Here we are mixing cache coherence and transactional memory concepts. But in cache coherence the bus transactions are visible to every processor's cache. So the Rd, RdX, WB requests of one transaction are seen by other transactions. Doesn't this violate the isolation property of TM?
My above question is answered in one of the next slides by Prof. Kunle. For example, the exclusive state is given to a processor for write operation only during the commit if the transaction does not get aborted due to conflicts with other on-going or pending transactions.

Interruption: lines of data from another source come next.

ordered Ge1.5Si1.5N4 (space group R3, rhombohedral), ε = -3.6% along [0001], all other strain components zero / DFT (PBEsol) (remark: doubtful) / orientationally averaged effective hole mass (harmonic average) 1.284 m_e / strain energy Es 20.93 meV atom⁻¹
AuSbS2 (space group C2/c, monoclinic) / DFT (PBE) / V/N 30 A^3/atom
Ca2Br3Cl (space group Pm), +1.2% uniaxial strain along [001] / DFT (PBEsol) (remark: doubtful) / orientationally averaged effective hole mass (harmonic average) 1.543 m_e
lithium copper phosphide LiCu2P2 (space group I4/mmm, tetragonal) / DFT-LDA / N(E) within ~0.2 eV of EF 0.182 states/eV per atom
lanthanum manganese iron silicide La4MnFe3Si4 (space group P-4m2, tetragonal), +1.5% isotropic strain within the (110) plane / DFT (PBEsol) / N(E) within ~0.4 eV of EF 0.940 states/eV per atom / spin polarisation in the vicinity of the Fermi level -18.73 % / largest local spin magnetic moment μ_spin 1.342 Bohr magnetons / strain energy Es 3.990 meV atom⁻¹ / mean in-plane stress σ∥ (positive = tensile) 2.143 GPa
CdSn3O4, sheet, -2% uniaxial strain in its plane, at right angles to a shortest lattice vector / HSE06@PBE / computed minimum direct energy gap 2.525 eV
scandium indium gallium nitride ScIn2GaN4 (space group Cm, monoclinic), at a pressure of 2.5 GPa / DFT (PBEsol) / distance from Sc to its farthest first-shell neighbor 2.122 Å / change in cell volume -1.618 %
hexagonal La2O3 (space group P-3m1, trigonal), at a pressure of 6 GPa / DFT (PBEsol) / unit-cell edge length a 3.875 Å / unit cell dimension c 5.846 Å / crystal density 7.115 g cm⁻³ / mean nearest-neighbour distance 2.391 Å / minimum first-shell distance around La 2.328 Å / distance from La to its farthest first-shell neighbor 2.645 Å [measured: La2O3 (D5_2 type, P-3m1) at ambient pressure: a = 3.94, c = 6.14 Å; La2O3 (P-3m1) at ambient pressure: density 6.51 g/cm³ (approximate)]
In3PAsSb (space group P3m1, trigonal), +4.5% shear, axes [1-100] and [0001] / DFT-LDA / strain energy Es 3.999 meV atom⁻¹ / τ 0.989 GPa
lithium tantalum oxide LiTaO3 (space group R-3c, rhombohedral), +4.5% isotropic strain within the (0001) plane / HSE06@PBE / computed band gap 4.8 eV [measured: unstrained LiTaO3 (R3c): band gap 4.7 eV]
GeSb2Se4, 2D sheet / DFT-LDA (remark: doubtful: it includes the strain energy of another functional's geometry) / formation energy -0.2 eV atom⁻¹
LiBiO2 (space group R-3m) / DFT (PBE) / computed band gap 1.2 eV
rock-salt SnS (space group Fm-3m) / SevenNet-l3i5 (machine-learned potential) / Hill-averaged shear modulus GH 21.99 GPa / isotropic Young's modulus in the Voigt–Reuss–Hill (VRH) scheme 58.58 GPa / elastic modulus C11 123.3 GPa / elastic modulus C12 25.55 GPa / elastic modulus C44 12.02 GPa / Voigt-Reuss-Hill Poisson ratio ν_VRH 0.332 [measured: SnS (Pnma): shear modulus 23.11 GPa (polycrystal, 97% dense, ultrasonic speeds), Young's modulus 39.6 GPa (ultrasonic pulse echo), Poisson's ratio 0.37 (ultrasonic pulse echo)]
potassium niobium oxide KNbO3 (space group Pm-3m, cubic), +2.25% shear, axes [001] and [110] / DFT (PBEsol) / strain energy Es 1.896 meV atom⁻¹ / τ 2.127 GPa
ScPS2Te2 (space group C2, monoclinic) / PBE+D3(BJ) / ⟨dNN⟩ (Sc site, 2-fold coordination) 2.504 Å
Sc3InN4 (space group C2/m), C2/m order with 42% unlike pairs / PET-MAD-S 1.6+D3(BJ) (machine-learned potential) / E_rel (reference: C2/m ordering, 46% unlike pairs) -6.120 meV atom⁻¹
grattarolaite (Fe3PO7), -2.4% isotropic strain within the (0001) plane / DFT (PBE) (remark: not the ground state) / lattice strain perpendicular to the (0001) planes 2.348 %
GaBN2 (space group P-6m2, hexagonal) / DFT (PBEsol) / conduction-band effective mass 0.72 m_e
Re2S3Se, sheet / WC / N(E) within ~0.2 eV of EF 0.281 states/eV per atom
zinc-blende GaN (space group F-43m) / PBEsol+D3 / V/N 12 A^3/atom [measured: GaN (P63mc): volume 11.52 Å³/atom (diffraction)]
ordered Ge0.125Si0.875 (space group Cm, monoclinic) / GFN1-xTB (tight binding) / V/N 22 A^3/atom
In3Ga2N2As3 (space group R3m, rhombohedral) / revPBE+D3(BJ) / N(E) within ~0.2 eV of EF 0.160 states/eV per atom
hexagonal close-packed Zr / EAM (force field) / V/N 23 A^3/atom [measured: volume 23.28 Å³/atom (diffraction)]
mercury platinum fluoride HgPtF6 (space group R-3m, rhombohedral) / DFT (PBEsol) (remark: doubtful) / computed minimum direct energy gap 1.604 eV
indium gallium aluminum phosphide In4GaAlP6 (space group Cm, monoclinic) / DFT (PBEsol) / formation energy -0.3 eV atom⁻¹
indium aluminum oxide InAlO3 (space group P6_3/mmc, hexagonal) / SevenNet-0 (machine-learned potential) / V/N 11 A^3/atom
hafnium titanium oxide Hf2TiO6 (space group Immm, orthorhombic) / MACE-MPA-0 (machine-learned potential) / V/N 10 A^3/atom
ReO3-type WO3 / DFT (PBEsol) / softest optical mode frequency at q = 0 (negative if unstable) -270.8 cm-1
MnFeAs (space group P4/nmm), +1% biaxial strain in the (001) plane / PET-OMat-S (machine-learned potential) / strain energy Es 1.340 meV atom⁻¹ / mean in-plane stress σ∥ (positive = tensile) 1.587 GPa
ThCr2Si2-type SrPd2Sb2, +1.5% isotropic strain within the (001) plane / PET-MAD-S 1.6 (machine-learned potential) / V/N 24 A^3/atom
Cu3S2Se (space group P-6m2), +2.4% uniaxial strain along [0001] / DFT-LDA / V/N 17 A^3/atom
ordered Sn0.5Ge0.5Te (space group C2/m, monoclinic), +1.5% isotropic strain within the (100) plane / DFT (PBE) / V/N 31 A^3/atom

DFT results

the Te–W pair (neutral atoms, isolated) (putative electronic ground state) was studied in scalar-relativistic r²SCAN, where its energy of the next electron configuration found above the lowest (2 Å apart) equals 0.10 eV, its energy of the next electron configuration found above the lowest (2.2 Å apart) equals 0.36 eV and its energy of the next electron configuration found above the lowest (2.4 Å apart) equals 0.63 eV. the Be–Pb pair (neutral atoms, isolated) (putative electronic ground state) was studied in scalar-relativistic r²SCAN, where its energy of the next electron configuration found above the lowest (1.2 Å apart) equals 0.31 eV, its energy of the next electron configuration found above the lowest (1.3 Å apart) equals 0.18 eV, its energy of the next electron configuration found above the lowest (1.4 Å apart) equals 0.04 eV, its energy of the next electron configuration found above the lowest (1.5 Å apart) equals 0.31 eV, its energy of the next electron configuration found above the lowest (1.6 Å apart) equals 0.59 eV and its energy of the next electron configuration found above the lowest (2 Å apart) equals 0.99 eV. Within scalar-relativistic r²SCAN, the Be–Ar pair (neutral atoms, isolated) (putative electronic ground state) is found to have an energy of the next electron configuration found above the lowest (1.3 Å apart) of 0.80 eV, an energy of the next electron configuration found above the lowest (1.4 Å apart) of 0.71 eV, an energy of the next electron configuration found above the lowest (1.5 Å apart) of 0.67 eV, an energy of the next electron configuration found above the lowest (1.6 Å apart) of 0.69 eV and an energy of the next electron configuration found above the lowest (1.8 Å apart) of 0.83 eV. the Zr–Pt pair (neutral atoms, isolated) (putative electronic ground state) was studied in scalar-relativistic r²SCAN, where its energy of the next electron configuration found above the lowest (0.8 Å apart) equals 0.88 eV, its energy of the next electron configuration found above the lowest (0.9 Å apart) equals 0.92 eV, its energy of the next electron configuration found above the lowest (1 Å apart) equals 0.81 eV, its energy of the next electron configuration found above the lowest (1.1 Å apart) equals 0.61 eV, its energy of the next electron configuration found above the lowest (1.2 Å apart) equals 0.32 eV and its energy of the next electron configuration found above the lowest (1.3 Å apart) equals 0.02 eV. an isolated pair of neutral Ge and Hf atoms (lowest electronic state found) was studied in scalar-relativistic r²SCAN, where its energy of the next electron configuration found above the lowest (0.35 Å apart) equals 0.35 eV, its energy of the next electron configuration found above the lowest (0.6 Å apart) equals 0.08 eV, its energy of the next electron configuration found above the lowest (0.7 Å apart) equals 0.04 eV, its energy of the next electron configuration found above the lowest (0.8 Å apart) equals 0.81 eV, its energy of the next electron configuration found above the lowest (0.9 Å apart) equals 0.74 eV and its energy of the next electron configuration found above the lowest (1 Å apart) equals 0.39 eV. Within scalar-relativistic r²SCAN, the N–Sc pair (neutral atoms, isolated) (putative electronic ground state) (remark: the basis may hold a barely bound electron too tightly) is found to have an energy of the next electron configuration found above the lowest (0.5 Å apart) of 0.19 eV. the H–Y pair (neutral atoms, isolated) (putative electronic ground state) was studied in scalar-relativistic r²SCAN, where its energy of the next electron configuration found above the lowest (0.25 Å apart) equals 0.14 eV, its energy of the next electron configuration found above the lowest (0.3 Å apart) equals 0.12 eV, its energy of the next electron configuration found above the lowest (0.35 Å apart) equals 0.06 eV, its energy of the next electron configuration found above the lowest (0.4 Å apart) equals 0.35 eV, its energy of the next electron configuration found above the lowest (0.45 Å apart) equals 0.33 eV and its energy of the next electron configuration found above the lowest (0.5 Å apart) equals 0.10 eV. Within scalar-relativistic r²SCAN, the Ni–Sn pair (neutral atoms, isolated) (putative electronic ground state) is found to have an energy of the next electron configuration found above the lowest (1.3 Å apart) of 0.14 eV, an energy of the next electron configuration found above the lowest (1.4 Å apart) of 0.42 eV, an energy of the next electron configuration found above the lowest (1.5 Å apart) of 0.08 eV, an energy of the next electron configuration found above the lowest (1.6 Å apart) of 0.40 eV, an energy of the next electron configuration found above the lowest (1.8 Å apart) of 0.73 eV and an energy of the next electron configuration found above the lowest (2 Å apart) of 0.57 eV.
formula; space group; case; method; remark; result; lab value
MoIrCo3Ni3; P-4m2; -; MACE-MPA-0 (machine-learned potential); -; "G_VRH 110.4 GPa; Young's modulus (Voigt–Reuss–Hill average) 283.3 GPa; elastic constant C11 318.6 GPa; elastic constant C12 165.9 GPa; elastic constant C13 166.4 GPa; elastic constant C33 321.9 GPa"; -
NiVO4; P2/c; -; SevenNet-l3i5 (machine-learned potential); without LO-TO splitting; maximum zone-center phonon frequency (no LO-TO splitting) 689 cm^-1; -
Bi2O2Se; I4/mmm; -0.8% uniaxial strain along [100]; DFT-HSE06; -; theoretical bandgap energy 1.1 eV; -
CsAuSe2; P4/mbm; at 2 GPa; DFT-HSE06; -; "a 8.118 Å; c-axis lattice parameter 3.719 Å; volumetric mass density 6.609 g/cc; mean nearest-neighbour (NN) spacing 2.764 Å; shortest bond length from Au to its first coordination sphere 2.472 Å; maximum distance from Au to its first-shell neighbors 2.472 Å"; -
InAlPAs; Pmm2; +1.5% uniaxial strain along [001]; PET-OMat-S (machine-learned potential); -; "energy relative to the unstrained structure 1.031 meV atom⁻¹; σ_uniaxial (tensile > 0) 0.919 GPa"; -
Fe2Co2Sn; R-3m; -; DFT-PBEsol; -; "electronic density of states near the Fermi level (within about 0.2 eV) 0.797 states/eV per atom; spin polarisation near the Fermi level -51.53 %; maximum atom-resolved spin moment 2.558 μB; magnetocrystalline anisotropy K per atom (K > 0 for an easy axis) 0.071 meV atom⁻¹; MAE density (easy axis if positive) 0.907 MJ/m³; orbital moment of the most magnetic element 0.059 μB"; -
RbBrI6; C2/m; on the lattice of CsBrI6; DFT-r2SCAN; doubtful; median optical excitation energy 3.086 eV; -
Co5Pd4; I4/mmm; -; DFT-PBEsol; -; mean atomic volume 12 Å³ per atom; -
UPdAl; P-62m; -; optB88-vdW+SOC; -; magnetic moment per atom 0.6 μB/atom; -
CoPd3Pt3; R3m; -; DFT-r2SCAN; -; magnetic moment per atom 0.5 μB/atom; -
LiVPO5; Aem2; -; DFT-r2SCAN; -; mean atomic volume 11 Å³ per atom; -
Mn2C; P63/mmc; on the lattice of Mn2N; PET-OMat-S (machine-learned potential); -; "G_VRH 213.1 GPa; Young's modulus (Voigt–Reuss–Hill average) 512.5 GPa; elastic constant C11 560.8 GPa; elastic constant C12 157.2 GPa; elastic constant C13 123.9 GPa; elastic constant C33 652.6 GPa"; -
Pb2Cd4Se3Te3; Cm; at 3 GPa; PBEsol+D3(BJ); -; average electron effective mass 0.44 mₑ; -
Hf3SnSe7Te; P3m1; +1.6% biaxial strain in the (0001) plane; r2SCAN+rVV10; -; "energy relative to the unstrained structure 5.252 meV atom⁻¹; mean in-plane normal stress in the tension-positive convention 1.975 GPa"; -
Ni5Co2Sn; I4/mmm; at 5 GPa; MACE-MPA-0 (machine-learned potential); -; mean atomic volume 12 Å³ per atom; -
ramsdellite TiO2; -; +2% biaxial strain in the (100) plane; DFT-PBEsol; -; "energy relative to the unstrained structure 6.106 meV atom⁻¹; mean in-plane normal stress in the tension-positive convention 4.279 GPa"; -
post-perovskite MgGeO3; -; +1% biaxial strain in the (100) plane; DFT-PBEsol; -; "median optical excitation energy 9.989 eV; energy relative to the unstrained structure 2.338 meV atom⁻¹; mean in-plane normal stress in the tension-positive convention 4.319 GPa"; -
ordered Sn1.5Ge1.5Cl8; P1; +3% uniaxial strain along [100]; r2SCAN+rVV10; -; mean atomic volume 26 Å³ per atom; -
Sr3Ga2O6; R-3c; -; DFT-PBEsol; without LO-TO splitting; maximum zone-center phonon frequency (no LO-TO splitting) 708 cm^-1; -
Sr3SiO; Pnma; +2.25% shear strain between [010] and [001]; DFT-HSE06; -; theoretical minimum direct band gap 0.840 eV; unstrained Sr3SiO (Pnma): band gap = 0.84 eV (powder, diffuse reflectance)
simple cubic Si; -; started as R-3m; r2SCAN+rVV10; -; "volumetric mass density 2.910 g/cc; mean nearest-neighbour (NN) spacing 2.521 Å; a 2.521 Å; minimum pair distance r_min around Si sites 2.521 Å"; Si (Fd-3m): density = 2.33 g/cm³ (bulk)
C10H8Cl2F2N2Pt; P-1; at 1.5 GPa; HSE06+D3(BJ); doubtful; m_h* (harmonic average over directions) 6.213 mₑ; -
TcF6; P-31m; -; EV93; -; electronic density of states near the Fermi level (within about 0.2 eV) 1.693 states/eV per atom; -
ordered Sc0.5Ga0.5N; R-3m; -; SevenNet-0 (machine-learned potential); without LO-TO splitting; maximum zone-center phonon frequency (no LO-TO splitting) 644 cm^-1; -
CsHgCl3; Pm-3m; on the lattice of CsPbCl3; DFT (LDA); -; "v_L (polycrystal) 2.479 km/s; v_t (polycrystal) 1.448 km/s; θ_D^el 147.2 K"; -
Sr6SnSiNF; F-43m; -; DFT-HSE06; -; mean atomic volume 28 Å³ per atom; -
Ba4AgP; P2/m; -; PET-OMat-S (machine-learned potential); -; mean atomic volume 51 Å³ per atom; -
CrIr2Ni; I-4m2; -; SevenNet-l3i5 (machine-learned potential); -; heat of formation -0.1 eV per atom; -
PbHgSe2; C2/m; -; WC; -; electronic density of states near the Fermi level (within about 0.2 eV) 0.124 states/eV per atom; -
W2MoO6; P-31m; -; PBEsol+DMFT; -; "largest persistent d-electron local moment in the paramagnet 0.745 μB; largest instantaneous d-shell moment m_inst 1.836 μB; mass enhancement m*/m 1.526"; -
WTiCrC3; P-6m2; P-6m2 order with 14% unlike pairs; DFT-PBEsol; -; "volumetric mass density 9.206 g/cc; mean nearest-neighbour (NN) spacing 2.105 Å; a 2.861 Å; c-axis lattice parameter 16.27 Å"; -
ScP; P-6m2; +1.5% uniaxial strain along [11-20]; DFT-HSE06; -; theoretical bandgap energy 0.0 eV; unstrained ScP (Fm-3m): band gap = 1.1 eV (p to d gap)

It' brilliant to see the use of a single bit to designate the read and write sets. However, it seems like the checking of these bits may be a little tedious. Maybe I missed this in class but how is the checking actually done? Is there a list that we store all of these writes and reads in?
Why is HTM so much faster than STM? Wouldn't an STM scheme using an object/struct with 3 bits for M, R, and W be somewhat equivalent to what's described above?
I believe that in almost all cases an optimized Hardware system will beat a Software system which is why building custom hardware for the task could theoretically provide 1000x of speedups over an optimized software system on a CPU. The reason for that is all software is limited by hardware but hardware isn't (necessarily?) limited by software. For example when you define a C struct the smallest granularity you'll achieve is 1 byte (so 8 bits). Doesn't matter if you're storing 1 bit of that byte or full 8. You can't save space/bandwidth more than a HW system allows you. but a hardware system's implementation of TM will define all parameters to be as efficient as possible for the task at hand. If you only need 1 bit the HW will only use 1 bit, if you need to double the bandwidth then it's as easy as changing a wire in your design. That level of design customization allows for a much higher efficiency but is of course much more costly and complicated than a software system.
@jchao1 Expanding on what @AnonyMouse said, the fact that these are all hardware paths makes it orders of magnitude more efficient. STM incurs a lot of overhead over HTM just because it runs on top of the CPU, rather than as part of it: instructions have to be loaded from memory, it has to run through the pipelines, etc., etc. Because it runs through the CPU's general purpose circuits it just can't be as fast as the dedicated paths in the cache hardware. This is part of the heterogeneous computing ideas that Kayvon talked about.
Please log in to leave a comment.
Does the "MESI state bit for line" actually need to be 2 bits (to represent 4 states, M, E, S, and I) or can we get away with 1 bit?